Classroom Assessment for Teachers
Questions to Ask of Any Test
Whether you are about to take a test or build one, there are three questions to keep in mind. However, note that at this point we are considering the test as an information-gathering instrument—we are not talking about the test results.
Formative or Summative
The first question to ask is whether the test is to be formative or summative. Why does that matter? Certainly it matters to you as a student, right? And it would similarly matter to your students because formative tests do not carry that “evaluative” weight of summative tests. But as a test designer it is a particularly important question to ask. As we have already seen, formative and summative tests serve different purposes, and so it is important that you know just what you are trying to accomplish with the test you are about to write. Is it to get information for designing instruction or are you trying to determine your students’ level of achievement so that you can assign a grade? Clearly, the answer to this question of formative or summative has implications for what happens after the test.
The next question concerns what is called the internal consistency of the test. That is, it refers to matters about the integrity of the instrument (the test) for doing what it is supposed to do. Internal consistency is addressed in terms of validity and reliability.
Validity, quite simply, is a matter of whether the test measures what it is supposed to measure. If you are going to write a test for what you taught in science but include a few questions from social studies “just to see whether they were paying attention,” then the test is not valid. If you want to write a test about that same science lesson but decide to include something that wasn’t, for instance, from the chapter the class actually studied—or was content from the chapter that you didn’t get to—then the test is not valid. You could announce that whether or not you discussed it in class anything from the chapter could be on the test, but then you would have to ask yourself whether the teacher is really necessary or whether we should just assign readings and give the students a test. We don’t want to seem silly about this, but you and a classmate have very likely walked away from taking a test and complained that something was on there that you hadn’t expected. Well, now that you are writing the test, we want to be sure that only the appropriate material is included—that is, that the test is valid. So, before giving a test you should ask yourself whether the test you have written is valid rather than waiting for your students to tell you that it isn’t.
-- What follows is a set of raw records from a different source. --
| crystal | case | functional | remark | result |
|---|---|---|---|---|
| N dangling bond bonded to three Ga, close to the interface of SiO2 on polar GaN faces | 0.8 Å into the GaN from interface 2, the N face, (000-1), of GaN against SiO2, total charge 0, reaction: N-H → bare N + H on a nearby anion | HSE06 hybrid DFT | one path at one site in one model; not checked against measurements | forward activation energy 1.40 eV; energy of the transition state relative to the final state 0.15 eV; ΔE<sub>rxn</sub> 1.26 eV |
| near-interface Si dangling bond with two Si and one Ge back-bonds at SiO<sub>2</sub> on Si-strained Si<sub>0.5</sub>Ge<sub>0.5</sub>(001) | 0.8 Å into the Si0.5Ge0.5 from interface 2, total charge 0, reaction: Si• + H2O → Si-OH + H | r2SCAN meta-GGA | one path at one site in one model; the released atom ends up bonded, not free; not checked against measurements | forward activation energy 1.04 eV; energy of the transition state relative to the final state 1.65 eV; ΔE<sub>rxn</sub> -0.60 eV |
| C dangling bond with three Si back bonds near the interface of SiO<sub>2</sub> on 4H-SiC{0001} polar faces | 0.8 Å into the 4H-SiC from interface 2, the C face, (000-1), of 4H-SiC against SiO2, total charge 0, reaction: C• + H2O → C-OH + H | HISS | one path at one site in one model; not checked against measurements | forward activation energy 2.69 eV; energy of the transition state relative to the final state 1.04 eV; ΔE<sub>rxn</sub> 1.65 eV |
| Si(110)/SiO<sub>2</sub> interface | Si dangling bond (backed by three Si, a centre of the Pb family) near the interface, 0.9 Å into the Si from interface 1, total charge 0, reaction: Si• + HCl → Si-Cl + H | HISS | one path at one site in one model; the released atom ends up bonded, not free; not checked against measurements | forward activation energy 0.31 eV; energy of the transition state relative to the final state 1.30 eV; ΔE<sub>rxn</sub> -1.00 eV |
| regular Al-O bond near the interface of Al2O3 on GaN(0001) | 1.6 Å into the amorphous Al2O3 from interface 1, the Ga face, (0001), of GaN against Al2O3, total charge 0, reaction: Al-O + H2O → Al-OH + H-O | r2SCAN+rVV10 | one path at one site in one model; the bonds that change differ from those named; a higher saddle may be missing; more than one step, with one saddle converged; not checked against measurements | forward activation energy 1.10 eV; energy of the transition state relative to the final state 0.58 eV |
| a regular In-O bond near the interface of amorphous SiO2 on amorphous InGaZnO4 (model 2) | 0.4 Å into the amorphous SiO2 from interface 1, total charge 0, reaction: In-O + HF → In-F + H-O | HISS | one path at one site in one model; the bonds that change differ from those named; not checked against measurements | forward activation energy 1.53 eV; energy of the transition state relative to the final state 0.11 eV; ΔE<sub>rxn</sub> 1.42 eV |
| an O vacancy near the interface of amorphous Al2O3 on amorphous InGaZn4O7 | 2.6 Å into the amorphous InGaZn4O7 from interface 2, total charge +2, reaction: H in the O vacancy + H on a nearby anion → the vacancy + H2 | HSE06 hybrid DFT | one path at one site in one model; the reactants have a lower arrangement; not checked against measurements | forward activation energy 0.46 eV; ΔE<sub>rxn</sub> 0.02 eV |
| unsaturated Ga bond with As_2O back-bonds near the interface of Al<sub>2</sub>O<sub>3</sub> on cation-terminated In<sub>0.5</sub>Ga<sub>0.5</sub>As(001) | 0.5 Å into the In0.5Ga0.5As from interface 2, the lower cation-terminated (001) face of In0.5Ga0.5As against Al2O3, total charge 0, reaction: Ga-H → bare Ga + H in a nearby bond | r2SCAN meta-GGA | one path at one site in one model; the bonds that change differ from those named; not checked against measurements | forward activation energy 1.07 eV |
| Si dangling bond back-bonded to three N atoms near the interface of Si<sub>3</sub>N<sub>4</sub> on the polar faces of Al<sub>0.25</sub>Ga<sub>0.75</sub>N | 1.0 Å into the amorphous Si3N4 from interface 2, the N face, (000-1), of Al0.25Ga0.75N against Si3N4, total charge 0, reaction: Si• + H2 → Si-H + H | r2SCAN+rVV10 | one path at one site in one model; not checked against measurements | forward activation energy 0.57 eV |
| Ga dangling bond (two As and one O neighbours) near the interface of Al<sub>2</sub>O<sub>3</sub> on Ga-terminated GaAs(001) | 0.5 Å into the GaAs from interface 2, the lower cation-terminated (001) face of GaAs against Al2O3, total charge +1, reaction: Ga-H + H in a bond of the channel → bare Ga + H2 | r2SCAN meta-GGA | one path at one site in one model; the bonds that change differ from those named; the reactants have a lower arrangement; not checked against measurements | forward activation energy 0.70 eV; ΔE<sub>rxn</sub> -0.40 eV |
| a Si dangling bond (backed by two N and one O) near the interface of SiO2 on Si3N4 | 0.7 Å into the amorphous Si3N4 from interface 2, total charge 0, reaction: Si-H → bare Si + H on a nearby anion | HSE06 hybrid DFT | one path at one site in one model; more than one step, with one saddle converged; not checked against measurements | forward activation energy 2.46 eV; energy of the transition state relative to the final state 1.81 eV |
| an N dangling bond (backed by two Si) near the interface of Si3N4 on the polar faces of GaN | 2.4 Å into the amorphous Si3N4 from interface 2, the N face, (000-1), of GaN against Si3N4, total charge 0, reaction: N-H + H′2 → N-H′ + HH′ | HISS | one path at one site in one model; an end point may not be fully relaxed; more than one step, with one saddle converged; the path dips below its start; not checked against measurements | forward activation energy 1.22 eV |
| oxygen monovacancy in the near-interface region of HfO<sub>2</sub>/SiO<sub>2</sub> on (001) Si<sub>0.75</sub>Ge<sub>0.25</sub> under Si-matched in-plane strain | 2.6 Å into the amorphous SiO2 from interface 1, the upper (001) face of Si0.75Ge0.25 against SiO2, total charge 0, reaction: among the atoms of Si-Si + H2, a step that breaks H-H and forms Hf-O, Si-H and Si-H | RPBE | one path at one site in one model; a more direct path may be much lower; the reactants have a lower arrangement; not checked against measurements | forward activation energy 1.43 eV |
| SiO<sub>2</sub> on Si<sub>0.75</sub>Ge<sub>0.25</sub>(001) strained to the silicon lattice | Si dangling bond (backed by two Si and one Ge, a centre of the Pb family) near the interface, 0.9 Å into the Si0.75Ge0.25 from interface 1, total charge 0, reaction: Si-H → bare Si + H on a nearby anion | HISS | one path at one site in one model; the same calculation in HSE06 missed its lab check | forward activation energy 2.28 eV; energy of the transition state relative to the final state 0.13 eV; ΔE<sub>rxn</sub> 2.15 eV |
| Si4O5N2 on Si(001) | Si dangling bond (backed by three Si, a model of the Pb1 centre) near the interface, 1.0 Å into the Si from interface 2, total charge 0, reaction: Si-H + H2O → Si-OH + H2 | HSE06 hybrid DFT | one path at one site in one model; the bonds that change differ from those named; not checked against measurements | forward activation energy 1.95 eV |
| an O vacancy near the interface of HfO2/SiO2 on Si(001) | 0.1 Å into the amorphous HfO2 from interface 2, the first interface of SiO2 with HfO2, total charge +1, reaction: H in the O vacancy → the vacancy + H on a nearby anion | HSE06 hybrid DFT | one path at one site in one model; not checked against measurements | forward activation energy 1.86 eV |
| oxygen atom at a regular site near the amorphous HfO<sub>2</sub>/amorphous InGaZnO<sub>4</sub> interface | 0.7 Å into the amorphous InGaZnO4 from interface 1, total charge +1, reaction: O-H → H on another O, sought towards the channel's middle | r2SCAN meta-GGA | one path at one site in one model; not checked against measurements | forward activation energy 0.65 eV; energy of the transition state relative to the final state 0.71 eV; ΔE<sub>rxn</sub> -0.05 eV |
| normal In-O bond near the interface of amorphous Al<sub>2</sub>O<sub>3</sub> on bixbyite In<sub>2</sub>O<sub>3</sub>(001) | 0.6 Å into the bixbyite In2O3 from interface 2, total charge 0, reaction: In-O + H2O → In-OH + H-O | HSE06 hybrid DFT | one path at one site in one model; the reactants have a lower arrangement; not checked against measurements | forward activation energy 0.67 eV; ΔE<sub>rxn</sub> 0.40 eV |
| oxygen atom at a regular site near the amorphous HfO<sub>2</sub>/amorphous InGa<sub>3</sub>Zn<sub>2</sub>O<sub>8</sub> interface | 6.3 Å into the amorphous InGa3Zn2O8 from interface 1, total charge +1, reaction: O-H → H on another O, sought towards the channel's middle | HISS | one path at one site in one model; not checked against measurements | forward activation energy 0.10 eV; energy of the transition state relative to the final state 0.08 eV; ΔE<sub>rxn</sub> 0.02 eV |
| V_O near the a-Al<sub>2</sub>O<sub>3</sub>/a-In<sub>3</sub>GaZn<sub>2</sub>O<sub>8</sub> interface | 0.4 Å into the amorphous In3GaZn2O8 from interface 1, total charge +1, reaction: H in the O vacancy → the vacancy + H on a nearby anion | HISS | one path at one site in one model; not checked against measurements | forward activation energy 1.91 eV; energy of the transition state relative to the final state 1.79 eV; ΔE<sub>rxn</sub> 0.11 eV |
| O vacancy near the interface of monoclinic HfO<sub>2</sub> with its (001) face on amorphous SiO<sub>2</sub> | 2.5 Å into the monoclinic HfO2 from interface 1, total charge 0, reaction: among the atoms of the O vacancy + H2, a step that breaks Hf-H and forms Hf-H and Hf-H | r2SCAN+rVV10 | one path at one site in one model; a more direct path may be much lower; the start was held apart, and is no minimum; a doubtful saddle; no saddle lies above both ends; not checked against measurements | forward activation energy 0.00 eV |
| a regular O atom near the interface of amorphous Al2O3 on amorphous InGa3Zn2O8 | 1.9 Å into the amorphous Al2O3 from interface 1, total charge +1, reaction: O-H → H on another O, sought towards the channel's middle | HSE06 hybrid DFT | one path at one site in one model; may include a change elsewhere in the stack; not checked against measurements | forward activation energy 1.02 eV; energy of the transition state relative to the final state 0.65 eV; ΔE<sub>rxn</sub> 0.37 eV |
| a regular O atom near the interface of amorphous Al2O3 on amorphous InGaZnO4 | 3.8 Å into the amorphous InGaZnO4 from interface 1, total charge +1, reaction: O-H → H on another O, sought towards the channel's middle | r2SCAN meta-GGA | one path at one site in one model; the reactants have a lower arrangement; not checked against measurements | forward activation energy 0.45 eV; ΔE<sub>rxn</sub> -0.77 eV |
| V_O near the a-HfO<sub>2</sub>/a-In<sub>2</sub>O<sub>3</sub> interface | 0.3 Å into the amorphous In2O3 from interface 2, total charge +1, reaction: H in the O vacancy → the vacancy + H on a nearby anion | HSE06 hybrid DFT | one path at one site in one model; not checked against measurements | forward activation energy 1.42 eV |
| Ge dangling bond with mixed back-bonding (two Si, one Ge) near SiO<sub>2</sub>-covered relaxed Si<sub>0.25</sub>Ge<sub>0.75</sub>(001) | 0.9 Å into the Si0.25Ge0.75 from interface 1, total charge 0, reaction: Ge• + H2 → Ge-H + H | r2SCAN+rVV10 | one path at one site in one model; the released atom ends up bonded, not free; the same calculation in HSE06 missed its lab check | forward activation energy 0.66 eV |
| As dangling bond with three Ga back bonds close to the interface of HfO<sub>2</sub> on (110) GaAs | 1.2 Å into the GaAs from interface 2, the lower (110) face of GaAs against HfO2, total charge 0, reaction: As• + H2 → As-H + H | r2SCAN+rVV10 | one path at one site in one model; the released atom ends up bonded, not free; not checked against measurements | forward activation energy 0.75 eV; energy of the transition state relative to the final state 0.77 eV; ΔE<sub>rxn</sub> -0.02 eV |
| a Ge dangling bond (backed by three Ge) near the interface of HfO2 on Ge(001) | 0.7 Å into the Ge from interface 2, the lower (001) face of Ge against HfO2, total charge +1, reaction: Ge-H + H in a bond of the channel → bare Ge + H2 | r2SCAN meta-GGA | one path at one site in one model; an end point may not be fully relaxed; may include a change elsewhere in the stack; more than one step, with one saddle converged; the reactants have a lower arrangement; not checked against measurements | forward activation energy 0.91 eV |
| an O vacancy near the interface of amorphous HfO2 on amorphous In3GaZn2O8 | 2.0 Å into the amorphous In3GaZn2O8 from interface 2, total charge +2, reaction: H in the O vacancy + H on a nearby anion → the vacancy + H2 | r2SCAN meta-GGA | one path at one site in one model; not checked against measurements | forward activation energy 1.30 eV; energy of the transition state relative to the final state 0.10 eV; ΔE<sub>rxn</sub> 1.20 eV |
| a regular In-O bond near the interface of amorphous HfO2 on amorphous InGaZn4O7 | 0.7 Å into the amorphous InGaZn4O7 from interface 2, total charge 0, reaction: In-O + H2 → In-H + H-O | RPBE | one path at one site in one model; not checked against measurements | forward activation energy 1.42 eV; energy of the transition state relative to the final state 1.11 eV; ΔE<sub>rxn</sub> 0.31 eV |
| V_O near the a-La<sub>2</sub>O<sub>3</sub>/a-SiO<sub>2</sub> interface | 0.5 Å into the amorphous La2O3 from interface 1, total charge +1, reaction: H in the O vacancy → the vacancy + H on a nearby anion | HSE06 hybrid DFT | one path at one site in one model; may include a change elsewhere in the stack; not checked against measurements | forward activation energy 1.26 eV; energy of the transition state relative to the final state 0.89 eV; ΔE<sub>rxn</sub> 0.37 eV |
| V_O near the a-Al<sub>2</sub>O<sub>3</sub>/a-SiO<sub>2</sub> interface | 1.2 Å into the amorphous Al2O3 from interface 1, total charge +1, reaction: H in the O vacancy → the vacancy + H on a nearby anion | HISS | one path at one site in one model; an end point may not be fully relaxed; not checked against measurements | forward activation energy 2.59 eV; energy of the transition state relative to the final state 0.91 eV; ΔE<sub>rxn</sub> 1.68 eV |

As background, there are three basic categories of validity, though your test writing will almost always be focused on one type in particular. Content validity refers to a test of knowledge or comprehension of knowledge. Spelling, math, history, science—these are all content areas. Obviously, the vast majority of tests that you write will revolve around the idea of content validity. That means that you will want to be sure that the test addresses what you have actually done in class (or assigned) and nothing else.
Constructs are areas that can’t be assessed by just asking for knowledge-based responses. Musical ability is a construct. So is creative thinking. Another is intelligence. For these areas, and others like them, an assessment instrument will ask a variety of questions or perhaps require the demonstration of various skills, and from the responses we infer a degree of intelligence, or of creative thinking, or of whatever construct is under consideration.
Similarly, you will rarely—if ever—need to design a test based upon predictive validity. It could be argued that mastering the work in one grade level could predict success at the next grade level, but that would not really be accurate. Mastering work at one level provides the foundation for attempting the next level. So the one is not really making a prediction as much as it might just set up an expectation. The tests you may have taken to get into college, on the other hand, were designed to predict your future academic success. As we all know, the predictions are not always accurate, though that is the nature of predictions. On the whole, however, a high score on something such as the SAT or the ACT tends to correlate positively with college success.